I took these photos at the massive Kawagoe Matsuri a few weeks ago, the last of the major summer festivals in the Kanto area. From now on there is a handful of winter and festivals and then preparations start up for next year’s festival season once again! Kawagoe Matsuri is famous for its historic Dashi, large mobile wagon that look and feel more like mobile platforms complete with lights, lanterns, performers and dancers. If made new, these dashi costs between twenty and fifty million yen and it is very rare for new ones to be delivered, I have only seen one I think, so far, and that was in Shizuoka prefecture.
The point of the dashi is not mere entertainment though. It is paid for, maintained and housed by the local residents in the neighborhood it represents, making it far too expensive to be a thing for simple fun.

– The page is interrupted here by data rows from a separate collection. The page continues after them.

Computed values

Y2CdS4 thiospinel, (001) biaxial strain, ε = -1.5% | DFT (LDA) | average electron effective mass: 0.20 m₀
CsHgBr3 [Pm-3m], -1% [111] uniaxial strain | hybrid DFT (HSE06) | theoretical bandgap energy: 0.00 eV; vs expt.: unstrained CsHgBr3 (trigonal noncentrosymmetric, P32): band gap 3.0 eV (powder, UV-vis diffuse reflectance)
GeBiInSe4 [I-4m2] | DFT-PBE | density ρ: 6.303 g/cm^3 | mean nearest-neighbour (NN) spacing: 2.833 Å | a-axis lattice constant: 5.788 Å | c lattice constant: 11.20 Å | mean distance d_avg of the 6 nearest atoms from the In site: 2.854 Å
Li3In2 [R-3m] | DFT (r2SCAN) | electronic density of states near the Fermi level (within about 0.2 eV): 0.199 states/eV per atom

Calculated properties

| Crystal | Space group | Functional | Remark | Mean atomic volume [Å³ per atom] | lab value |
|---|---|---|---|---|---|
| rhombohedral La2Au4AgIn | R-3m | MACE-MPA-0 (machine-learned potential) | doubtful: it relaxed to a cell whose proportions differ from the given one's by over 8% | 23.7 | - |
| trigonal Sn2Pb3Si3 | P3m1 | MACE-MPA-0 (machine-learned potential) | - | 31.3 | - |
| orthorhombic lanthanum gallate | Imma | SevenNet-l3i5 (machine-learned potential) | - | 12.2 | LaGaO3 (Pnma): volume 11.78 Å³/atom (diffraction) |
| CuC6 | P6/mmm | GGA-PBEsol | - | 8.7 | - |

Simulation summary

A sheet of Sc2SeS2 was studied in HSE06 hybrid DFT, where its IP equals 7.0 eV.

The (112̄0) surface of AlGaPSb in R3m (d_slab = 4.1 Å) was studied in DFT-LDA, where its IP equals 5.6 eV.

The (100) surface of GaIn₂Sb₃ in Imm2 (d_slab = 4.5 Å) was studied in AM05, where its IP equals 4.7 eV.

The (100) surface of HfTiO4 in C2/m (18.3 Å film) was studied in DFT (PBE), where its IP equals 5.7 eV.

Within DFT-LDA, a neutral W vacancy in a sheet of WSSe (36-atom cell) (remark: doubtful) is found to have an IP of 5.2 eV.

A (100) film of Al₂GaAs₃ (around 8 Å thick, {110} surface in the parent cubic setting) was studied in revPBE, where its IP equals 5.2 eV.

Within rSCAN, the (112̄0) surface of SnGe₂SeTe₂ in P3m1 (d_slab = 4.2 Å) is found to have an IP of 4.8 eV.

Within DFT (PBE), the (112̄0) surface of ordered ZnS₀.₅Se₀.₅ in P3m1 (d_slab = 5.9 Å) is found to have an IP of 6.0 eV.

Within HSEsol, the (110) surface of AgNaO in F4̄3m (d_slab = 8.1 Å) is found to have an IP of 4.2 eV.

Within DFT (PBEsol), the (112̄0) surface of VTl₂CS in P6̄m2 (d_slab = 3.5 Å) is found to have an IP of 3.6 eV.

Within revPBE, a sheet of HfNI (with -2% equibiaxial strain applied in the sheet plane) is found to have an IP of 4.4 eV.

Within DFT (PBE), the (11-20) surface of 4H-ZnS in P63mc (5.8 Å film) is found to have an IP of 6.2 eV. Measurements on ZnS (phase not stated) find an ionisation energy of 7.5 eV.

Instead, it is purposefully made to be as big and cumbersome as possible, in an effort to involve as many local people as possible in its maintenance and handling. It isn’t merely expensive and dangerous by accident, it is supposed to be! The real objective of course, is to create, maintain and train a cohesive social community where everyone from the smallest children to the oldest residents are both welcome and needed. This constant training, this constant communication and decision making, fund raising and operation glues the community together in a way that would be impossible in any other form. Having a socially cohesive and functioning community in peace time is vital in times of war or natural disaster, and the dashi becomes the focal point for this community building and training. In the countryside this happens naturally at the farmers associations and cooperatives that all farmers, hunters and livestock keepers in Japan must be a member of. You won’t get far in Japan trying to do things alone, and the lone wolf is just a short step from social outcast. In the city where there is a more competitive commercial atmosphere, the people are even more dependent on this sort of training to build a community that can guarantee their survival in difficult situations. Obviously, city people are many hundred times vulnerable to natural disasters than people in the countryside. I saw this social structure in full working order when I visited the tsunami hit regions of the north west in March and April 2011. I am quite sure that things would have been worse for everyone if people had not had this constant training and community spirit.
I am sorry for the blurry poorly exposed photos in this series, but I was entering the street just as the huge dashi and the dozens of people attending to it sprung into action, and people running to take up their positions. It is a fantastic thing to be near one of these as they come rumbling at full speed (slightly slower than a leisurely stroll for the average pensioner…) down the street. It is a little bit like watching a well oiled crew operating an old sailing ship!